Part 3 of the replication internals series: three handy tricks.
This is the third post in a three-part series on replication. See also parts 1 (replication internals) and 2 (getting to know your oplog).
MongoDB has a type of query that behaves like the tail -f command: it shows you new data as it’s written to a collection. This is great for the oplog, where you want to see new records as they pop up and don’t want to query over and over.
If you want this type of ongoing query, MongoDB returns a tailable cursor. When this cursor gets to the end of the result set it will hang around and wait for more elements to be added to the collection. As they’re added, the cursor will return them. If no elements are added for a while, the cursor will time out and the client has to requery if they want more results.
Using your knowledge of the oplog’s format, you can use a tailable cursor to do a long pull for activities in a certain collection, of a certain type, at a certain time… almost any criteria you can imagine.
Using the oplog for crash recovery
Suppose your database goes down, but you have a fairly recent backup. You could put a backup into production, but it’ll be a bit behind. You can bring it up-to-date using your oplog entries.
If you use the trigger mechanism (described above) to capture the entire oplog and send it to a non-capped collection on another server, you can then use an oplog replayer to play the oplog over your dump, bringing it as up-to-date as possible.
Pick a time pre-dump and start replaying the oplog from there. It’s okay if you’re not sure exactly when the dump was taken because the oplog is idempotent: you can apply it to your data as many times as you want and your data will end up the same.

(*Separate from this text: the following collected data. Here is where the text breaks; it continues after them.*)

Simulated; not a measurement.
{"formula": "Ti2MnCo3", "space_group": "P-3m1", "property": "Bader charges", "method": {"name": "r²SCAN, with Bader's analysis of the density", "program": "our DFT code", "known_error": "In our tests on over 100 crystals, our DFT code's and VASP's mean charges of an element differed by 0.01 e in the median, and by about 0.3 e at most, in perchlorates, where our DFT code's match a calculation with all the electrons."}, "notes": ["Sites are numbered by element in the order of the structure's list, and are given only where an element's atoms differ by 0.05 e or more.", "A Bader charge is not an oxidation state: in a salt it's usually smaller, and in an alloy it also counts how the atoms share the space.", "Our own script averages the atoms' charges, and gives any maximum of the density on a bond between two like atoms of a non-metal or metalloid to those atoms.", "Electrons between the atoms, as in an electride, count as an atom's unless the density has a maximum there.", "The remaining notes are on the crystal's structure and ground state.", "r²SCAN can give a metal moments that are too large, or that the real one lacks, and can choose the wrong order."], "values": {"mean_charges_e": {"Ti": 1.36, "Mn": 0.3, "Co": -1.01}, "charges_of_unlike_sites_e": {"Ti1": 1.32, "Ti2": 1.39, "Ti3": 1.36, "Co1": -1.01, "Co2": -0.85, "Co3": -1.15}, "mean_basin_volumes_Å3": {"Ti": 9.6, "Mn": 12.0, "Co": 15.2}}, "structure": {"cell": {"a": 4.171, "c": 10.197}, "sites": [["Ti", "1a", 0, 0, 0], ["Ti", "1b", 0, 0, 0.5], ["Ti", "2d", "1/3", "2/3", 0.1746], ["Mn", "2d", "1/3", "2/3", 0.6658], ["Co", "2c", 0, 0, 0.2492], ["Co", "2d", "1/3", "2/3", 0.4184], ["Co", "2d", "1/3", "2/3", 0.9185]], "relaxed_in": "r²SCAN", "starting_structure": "a guess, made by putting other elements into another crystal's structure, and relaxing or resizing it with learned potentials"}, "ground_state": {"method": "r²SCAN", "program": "our DFT code", "energy_above_hull_meV_per_atom": 0, "magnetic_order": "ferrimagnetic"}, "repeats": [{"of": "Bader's analysis", "report": ["The program critic2 divided VASP's r²SCAN density of our DFT code's structure among the atoms by Bader's method.", "Bader charges, in e, as each element's mean: Ti +1.32, Mn +0.29 and Co −0.98.", "Where an element's atoms differ, their charges by site are: Ti1 +1.29, Ti2 +1.35, Ti3 +1.33, Co1 −0.98, Co2 −0.84 and Co3 −1.12."]}], "run_times": {"this_property": ["Our DFT code, r²SCAN single point with Bader charges (12 atoms, 576 k-points, spin-polarised): 41 s on 16 vCPUs (AMD EPYC)."]}}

0.5944; 0.5662 0.0976 0.8516; 0.6087 0.3637 0.1636; 0.6647 0.3811 0.4168; 0.6148 0.3608 0.6623; 0.6342 0.3647 0.9111; 0.6718 0.5949 0.1072; 0.5633 0.5981 0.3579; 0.6722 0.6052 0.6214; 0.5737 0.6040 0.8702; 0.6088 0.8541 0.1568; 0.6362 0.8588 0.4126; 0.6122 0.8652 0.6662; 0.6939 0.8969 0.9225; 0.9177 0.1698 0.1039; 0.8139 0.1548 0.3577; 0.9205 0.1543 0.6171; 0.8155 0.1633 0.8639; 0.8582 0.3994 0.1650; 0.9141 0.3717 0.4139; 0.8639 0.3989 0.6606; 0.8815 0.3995 0.9133; 0.9248 0.6564 0.1129; 0.8138 0.6616 0.3638; 0.9251 0.6517 0.5938; 0.8299 0.6700 0.8582; 0.8553 0.8857 0.1605; 0.8853 0.8949 0.4201; 0.8697 0.8866 0.6837"}}, "notes_on_the_results": {"doubts": ["In r²SCAN the band by the tetragonal structure falls into another phase, and has its top between two forms of that, so its top (57.0 meV per formula unit) isn't counted as this route's barrier.", "In PBEsol the band by the tetragonal structure falls into another phase, and has its top between two forms of that, so its top (57.0 meV per formula unit) isn't counted as this route's barrier.", "In LDA the band by the tetragonal structure falls into another phase, and has its top between two forms of that, so its top (63.6 meV per formula unit) isn't counted as this route's barrier.", "In r²SCAN+rVV10 the band with the layers changing roles passes through a structure 33 meV per formula unit below both polar states. The barrier that is given counts from the start, and the climb out of that structure is larger.", "On the route with the layers changing roles HSE06 has only a point at the r²SCAN+rVV10 top, and is much lower there. Its own top may lie elsewhere on that band and be higher, so that point can't show that this route is its easiest.", "In PET-MAD the free path passes through a structure 76 meV per formula unit below both polar states. The barrier that is given counts from the start, and the climb out of that structure is larger."]}, "run_times": ["tighter r²SCAN+rVV10 relaxations of the phases in our DFT code, 5 runs (95 atoms): 72 to 154 s each on 8 vCPUs (AMD EPYC, Intel Xeon).", "one route's r²SCAN+rVV10 relaxations and elastic bands in our DFT code, with starts and steps from PET-MAD, 3 runs (95 atoms): 901 to 5,614 s each on 8 vCPUs (Intel Xeon).", "a search for paths with PET-MAD, and its r²SCAN+rVV10 saddles in our DFT code, 2 runs (95 atoms): 817 to 2,004 s each on 16 vCPUs (AMD EPYC).", "r²SCAN+rVV10 single points in our DFT code, with a search for lower electronic states and Bader charges (95 atoms): 3,992 s on 8 vCPUs (Intel Xeon).", "the phases, bands and saddle relaxed again in r²SCAN, in our DFT code, with steps from PET-MAD (95 atoms): 3,093 s on 8 vCPUs (AMD EPYC).", "tighter r²SCAN relaxations of the phases in our DFT code (95 atoms): 489 s on 8 vCPUs (Intel Xeon).", "r²SCAN single points in our DFT code, with a search for lower electronic states (95 atoms): 1,452 s on 8 vCPUs (Intel Xeon).", "the phases, bands and saddle relaxed again in PBEsol, in our DFT code, with steps from PET-MAD (95 atoms): 2,595 s on 8 vCPUs (Intel Xeon).", "tighter PBEsol relaxations of the phases in our DFT code (95 atoms): 159 s on 8 vCPUs (Intel Xeon).", "PBEsol single points in our DFT code, with a search for lower electronic states (95 atoms): 224 s on 8 vCPUs (Intel Xeon).", "the phases, bands and saddle relaxed again in LDA, in our DFT code, with steps from PET-MAD (95 atoms): 4,317 s on 8 vCPUs (Intel Xeon).", "tighter LDA relaxations of the phases in our DFT code (95 atoms): 221 s on 8 vCPUs (Intel Xeon).", "LDA single points in our DFT code, with a search for lower electronic states (95 atoms): 174 s on 8 vCPUs (AMD EPYC).", "HSE06 single points in our DFT code, with a search for lower electronic states (95 atoms): 4,906 s on 16 vCPUs (Intel Xeon).", "r²SCAN+rVV10 single points in our DFT code, with a search for lower electronic states and Berry phases (95 atoms): 2,915 s on 8 vCPUs (AMD EPYC).", "r²SCAN single points in our DFT code, with a search for lower electronic states and Berry phases (95 atoms): 3,748 s on 8 vCPUs (Intel Xeon).", "PBEsol single points in our DFT code, with a search for lower electronic states and Berry phases (95 atoms): 1,234 s on 8 vCPUs (Intel Xeon).", "LDA single points in our DFT code, with a search for lower electronic states and Berry phases (95 atoms): 1,160 s on 8 vCPUs (Intel Xeon)."]}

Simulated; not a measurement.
{"material": "amorphous Nb₀.₈Pr₀.₂O₂.₃ on GaN", "family": "amorphous insulators on GaN and silicon carbide", "design": {"channel": "GaN", "host": "Nb", "guest": "Pr", "share": 0.2, "nitrogen": 0}, "what": "one periodic stack of amorphous Nb₀.₈Pr₀.₂O₂.₃ and GaN(0001), with two interfaces", "formula": "Ga120Nb24Pr6H18N120O78", "method": "Quenched from the melt with the learned potential PET-MAD, and partly relaxed in r²SCAN (our DFT code) with the channel's inner planes held. The barriers use this stack's line-up, HSE06 edges for the channel, and dielectric-dependent PBE0 edges for the vibrating glass. The channel is two mirrored halves, whose backs are capped with hydrogen and face each other across a gap.", "check_against_measurements": {"summary": "Barriers for holes were compared with 18 photoemission values from three groups, mostly of simple oxides on GaN. A change of insulator within one group's values was 0.63 eV off, against 1.03 eV for predicting no change, but among the metal oxides alone it was hardly better than predicting no change. Barriers for electrons failed the same check (1.6 eV off, no better than no change), and oxynitrides, the interface's own dipole and the other properties are unchecked.", "properties": {"barrier for holes": {"bar": "missed, with an error in a change of 0.63 eV, where 0.5 was allowed and predicting no change gives 1.03", "least_change_taken_as_resolved": "0.65 eV"}}, "failed": {"barrier for electrons": "an error in a change of 1.63 eV, against a bar of 0.50 and 1.60 for predicting no change"}}, "known_limit": "Against 12 measured cases on GaN and SiC, ten of this method's conduction edges were within about 0.8 eV, as often high as low. MgO's was about 3 eV too low, and that of an oxide of Al and Ti 1.5 eV too high. So a change in the barrier for electrons between insulators was no better than predicting none. Where our DFT code holds a lanthanide's 4f shell in the core, it uses pslibrary's PAW files with an added f projector. That projector was set by agreement with VASP, so a repeat in VASP isn't wholly independent.", "caveats": ["The learned potential treated Pr as La. DFT has Pr with its 4f shell in the core, so the edges leave out any 4f levels.", "By our own rule, a cell is partly crystallised if its cations' strongest Bragg peak is over half a perfect crystal's. Glassy ones have 0.15 to 0.4 of it, and some lie between.", "The hybrid's gaps of these glasses can miss those of real films by about 2 eV either way. Silica's is 9.9 eV against a measured 8.9 (Afanas'ev and Stesmans, 2000), and MgO's barriers on GaN are 2.3 eV for holes and 0.1 for electrons, against a measured 1.2 and 2.8 (Supardan and colleagues, 2019)."], "quench_ps": 13.8, "partly_crystallised": false, "strongest_bragg_peak_of_the_cations": 0.295, "barriers_ev": {"electrons": 1.202, "holes": 1.005}, "r2scan_gap_at_one_k_point_ev": 2.261, "largest_force_left_ev_angstrom": 0.04, "structure_from_learned_potential": {"lattice_angstrom": [[9.567, 5.524, 0.0], [-9.567, 5.524, 0.0], [0.0, 0.0, 48.129]], "sites_fractional": [["Ga", 0.9962, 0.5019, 0.5836], ["Ga", 0.164, 0.8305, 0.5823], ["Ga", 0.9954, 0.9989, 0.5824], ["Ga", 0.1678, 0.3377, 0.5831], ["Ga", 0.3283, 0.6668, 0.5821], ["Ga", 0.3307, 0.1665, 0.5754], ["Ga", 0.4997, 0.5042, 0.5803], ["Ga", 0.6674, 0.834, 0.5837], ["Ga", 0.4978, 0.0053, 0.585], ["Ga", 0.669, 0.3379, 0.5832], ["Ga", 0.8342, 0.6706, 0.583], ["Ga", 0.831, 0.1669, 0.5845], ["N", 0.1623, 0.6654, 0.5685], ["N", 0.3304, 0.9991, 0.569], ["N", 0.1636, 0.1682, 0.5697], ["N", 0.3315, 0.502, 0.5688], ["N", 0.4988, 0.8372, 0.5716], ["N", 0.4989, 0.334, 0.5696], ["N", 0.6685, 0.6698, 0.5687], ["N", 0.8309, 0.0007, 0.5694], ["N", 0.6642, 0.1688, 0.5705], ["N", 0.8325, 0.5033, 0.569], ["N", 0.0008, 0.8358, 0.569], ["N", 0.9995, 0.3352, 0.5709], ["Ga", 0.1654, 0.6659, 0.5286], ["Ga", 0.3332, 0.9977, 0.5282], ["Ga", 0.1641, 0.1666, 0.5282], ["Ga", 0.3326, 0.5004, 0.5285], ["Ga", 0.5004, 0.8341, 0.5299], ["Ga", 0.5022, 0.3351, 0.5281], ["Ga", 0.6683, 0.6683, 0.5287], ["Ga", 0.8325, 1.0, 0.5292], ["Ga", 0.6665, 0.1668, 0.5297], ["Ga", 0.834, 0.5011, 0.529], ["Ga", 0.9999, 0.8332, 0.5289], ["Ga", 0.9993, 0.3337, 0.5297], ["N", 0.0, 0.5, 0.5157], ["N", 0.1667, 0.8333, 0.5157], ["N", 0.0, 0.0, 0.5157], ["N", 0.1667, 0.3333, 0.5157], ["N", 0.3333, 0.6667, 0.5157], ["N", 0.3333, 0.1667, 0.5157], ["N", 0.5, 0.5, 0.5157], ["N", 0.6667, 0.8333, 0.5157], ["N", 0.5, 0.0, 0.5157], ["N", 0.6667, 0.3333, 0.5157], ["N", 0.8333, 0.6667, 0.5157], ["N", 0.8333, 0.1667, 0.5157], ["Ga", 0.0, 0.5, 0.475], ["Ga", 0.1667, 0.8333, 0.475], ["Ga", 0.0, 0.0, 0.475], ["Ga", 0.1667, 0.3333, 0.475], ["Ga", 0.3333, 0.6667, 0.475], ["Ga", 0.3333, 0.1667, 0.475], ["Ga", 0.5, 0.5, 0.475], ["Ga", 0.6667, 0.8333, 0.475], ["Ga", 0.5, 0.0, 0.475], ["Ga", 0.6667, 0.3333, 0.475], ["Ga", 0.8333, 0.6667, 0.475], ["Ga", 0.8333, 0.1667, 0.475], ["N", 0.1667, 0.6667, 0.4617], ["N", 0.3333, 1.0, 0.4617], ["N", 0.1667, 0.1667, 0.4617], ["N", 0.3333, 0.5, 0.4617], ["N", 0.5, 0.8333, 0.4617], ["N", 0.5, 0.3333, 0.4617], ["N", 0.6667, 0.6667, 0.4617], ["N", 0.8333, 1.0, 0.4617], ["N", 0.6667, 0.1667, 0.4617], ["N", 0.8333, 0.5, 0.4617], ["N", 0.0, 0.8333, 0.4617], ["N", 1.0, 0.3333, 0.4617], ["Ga", 0.1667, 0.6667, 0.4211], ["Ga", 0.3333, 1.0, 0.4211], ["Ga", 0.1667, 0.1667, 0.4211], ["Ga", 0.3333, 0.5, 0.4211], ["Ga", 0.5, 0.8333, 0.4211], ["Ga", 0.5, 0.3333, 0.4211], ["Ga", 0.6667, 0.6667, 0.4211], ["Ga", 0.8333, 1.0, 0.4211], ["Ga", 0.6667, 0.1667, 0.4211], ["Ga", 0.8333, 0.5, 0.4211], ["Ga", 0.0, 0.8333, 0.4211], ["Ga", 1.0, 0.3333, 0.4211], ["N", 0.0, 0.5, 0.4078], ["N", 0.1667, 0.8333, 0.4078], ["N", 0.0, 0.0, 0.4078], ["N", 0.1667, 0.3333, 0.4078], ["N", 0.3333, 0.6667, 0.4078], ["N", 0.3333, 0.1667, 0.4078], ["N", 0.5, 0.5, 0.4078], ["N", 0.6667, 0.8333, 0.4078], ["N", 0.5, 0.0, 0.4078], ["N", 0.6667, 0.3333, 0.4078], ["N", 0.8333, 0.6667, 0.4078], ["N", 0.8333, 0.1667, 0.4078], ["Ga", 0.0, 0.5, 0.3671], ["Ga", 0.1667, 0.8333, 0.3671], ["Ga", 0.0, 0.0, 0.3671], ["Ga", 0.1667, 0.3333, 0.3671], ["Ga", 0.3333, 0.6667, 0.3671], ["Ga", 0.3333, 0.1667, 0.3671], ["Ga", 0.5, 0.5, 0.3671], ["Ga", 0.6667, 0.8333, 0.3671], ["Ga", 0.5, 0.0, 0.3671], ["Ga", 0.6667, 0.3333, 0.3671], ["Ga", 0.8333, 0.6667, 0.3671], ["Ga", 0.8333, 0.1667, 0.3671], ["N", 0.1667, 0.6667, 0.3538], ["N", 0.3333, 1.0, 0.3538], ["N", 0.1667, 0.1667, 0.3538], ["N", 0.3333, 0.5, 0.3538], ["N", 0.5, 0.8333, 0.3538], ["N", 0.5, 0.3333, 0.3538], ["N", 0.6667, 0.6667, 0.3538], ["N", 0.8333, 1.0, 0.3538], ["N", 0.6667, 0.1667, 0.3538], ["N", 0.8333, 0.5, 0.3538], ["N", 0.0, 0.8333, 0.3538], ["N", 1.0, 0.3333, 0.3538], ["H", 0.3333, 1.0, 0.3326], ["H", 0.1667, 0.1667, 0.3326], ["H", 0.3333, 0.5, 0.3326], ["H", 0.5, 0.8333, 0.3326], ["H", 0.6667, 0.6667, 0.3326], ["H", 0.6667, 0.1667, 0.3326], ["H", 0.8333, 0.5, 0.3326], ["H", 0.0, 0.8333, 0.3326], ["H", 1.0, 0.3333, 0.3326], ["Ga", 0.0001, 0.5001, 0.0016], ["Ga", 0.1643, 0.832, 0.9985], ["Ga", 0.9986, 0.9972, 0.0002], ["Ga", 0.168, 0.3356, 0.0012], ["Ga", 0.3356, 0.668, 0.9998], ["Ga", 0.3363, 0.1673, 0.9983], ["Ga", 0.4987, 0.4989, 0.0007], ["Ga", 0.6689, 0.8323, 0.0005], ["Ga", 0.4992, 0.9972, 0.9993], ["Ga", 0.6674, 0.3355, 0.0011], ["Ga", 0.8326, 0.6653, 0.9996], ["Ga", 0.8335, 0.1659, 0.002], ["N", 0.1699, 0.6688, 0.013], ["N", 0.3323, 0.9991, 0.0121], 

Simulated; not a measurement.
{"pair": "Li–Hf", "atomic_numbers": [3, 72], "series": ["Short-range repulsion between Li and another atom", "Short-range repulsion between Hf and another atom"], "about": "The energy of two neutral atoms as they're pushed together, over that of the separate atoms in the same method. It sets how an ion scatters and slows in plasma etching, sputtering and implantation. Each value is that of the lowest electronic state found with the nuclei at rest. A real collision can be too fast to stay in that state, and can eject electrons, and in a solid the neighbours change the last few eV.", "method": "All-electron calculations in PySCF, spin-unrestricted, with scalar relativity (spin-free X2C), Gaussian nuclei, density fitting and no spin–orbit coupling. The basis is Dyall's uncontracted all-electron triple-zeta one, to which we added even-tempered diffuse functions, and d and f functions in its gaps. It has no counterpoise correction. Of the functionals, r²SCAN is the main one, and only ωB97M-V has a term for dispersion.", "search": "At each distance r²SCAN searched the spins and the numbers of filled σ, π, δ and φ orbitals, in the like double-zeta basis, with real orbitals and the symmetry C2v. It moved one electron at a time, tried the neighbouring distances' configurations and orbitals, and tried opposite spins on the two atoms. The other methods ranked up to twelve of its configurations within 2 eV of its lowest, in that basis. Its own lowest few and each of theirs were then run in the triple-zeta basis, where each method gives its lowest. They all start from r²SCAN's orbitals, so they can miss a state that it puts higher or lacks, as where Hartree–Fock would part the two spins further, or slide into another of the 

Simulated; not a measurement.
{"formula": "RbK2TeF", "space_group": "P4/mmm", "property": "electric field gradients and quadrupole couplings", "method": {"name": "r²SCAN+rVV10", "program": "dft", "known_error": "In our tests on 74 crystals, 83 quadrupole couplings of various elements lay typically 10% from the measured ones, and within 25% four times in five, though small ones can be far off."}, "notes": ["The gradients are for atoms at rest. Vzz is the tensor's principal value of largest size. A coupling is the size of eQVzz/h, for the isotope's tabulated quadrupole moment Q (Stone, IAEA, INDC(NDS)-0833, 2021).", "Spin–orbit coupling is left out, which can move the gradients at and beside Te. In our tests it moved some heavy elements' by next to nothing, and Bi's in Bi₂Se₃ by over half.", "The remaining notes are on the crystal's structure and ground state.", "The gap in r²SCAN+rVV10 is typically 20 to 30% too narrow, by our tests.", "With spin–orbit coupling a gap in r²SCAN+rVV10 is usually too narrow, so it needn't be nearer the real one than the gap without."], "structure": {"cell": {"a": 5.275, "c": 5.377}, "sites": [["Rb", "1a", 0, 0, 0], ["K", "2e", 0, 0.5, 0.5], ["Te", "1c", 0.5, 0.5, 0], ["F", "1b", 0, 0, 0.5]], "relaxed_in": "r²SCAN+rVV10", "starting_structure": "a calculated one from the Alexandria database"}, "values": {"sites": {"Rb": {"Vzz_1e21_V_per_m2": -3.51, "asymmetry": 0.0, "isotope": "87Rb", "quadrupole_coupling_size_MHz": 11.3, "highest_NQR_line_MHz": 5.66}, "K": {"Vzz_1e21_V_per_m2": -1.85, "asymmetry": 0.02, "Vzz_axis": "at right angles to c (towards a neighbouring F)", "isotope": "39K", "quadrupole_coupling_size_MHz": 2.7, "highest_NQR_line_MHz": 1.35}, "Te": {"Vzz_1e21_V_per_m2": 5.3, "asymmetry": 0.0}, "F": {"Vzz_1e21_V_per_m2": -1.16, "asymmetry": 0.0}}}, "ground_state": {"method": "r²SCAN+rVV10", "program": "dft", "energy_above_hull_meV_per_atom": 10, "magnetic_order": "none"}, "notes_on_the_results": {"notes": ["Among the atoms of K, Vzz lies along 2 different directions."]}, "run_times": {"this_property": ["r²SCAN+rVV10 single point with electric field gradients (5 atoms, 250 k-points): 5 s on 4 vCPUs (AMD EPYC)."]}}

Also, warning: I haven’t tried out the oplog replayer I linked to, it’s just the first one I found. There are a few different ones out there and they’re pretty easy to write.
Creating non-replicated collections
The local database contains data that is local to a given server: it won’t be replicated anywhere. This is one reason why it holds all of the replication info.
local isn’t reserved for replication stuff: you can put your own data there, too. If you do a write in the local database and then check the oplog, you’ll notice that there’s no record of the write. The oplog doesn’t track changes to the local database, since they won’t be replicated.
And now I’m all replicated out. If you’re interested in learning more about replication, check out the core documentation on it. There’s also core documentation on tailable cursors and language-specific instructions in the driver documentation.
5 thoughts on “Bending the Oplog to Your Will”
Question: how does this work with multiple shards where each shard is replicated? is there one oplog per shard? or one oplog for the whole configuration? would i be able to query the MongoS process for the oplog of the configuration?
There is one oplog per shard. Each shard is a replica set that doesn’t “know” it’s a shard (okay, it does, but it’s really just a normal replica set). So, if you wanted, you could connect directly to the shard to mess with its oplog.
Honestly, I’m not sure what mongos does if you try to use the local database. It might put it on the config servers or it might use one of the shards or it might give you an error… you could try it and report back!
Thanks for your response. I tried it out, if you use the local db on MongoS, it returns an error saying that’s not allowed.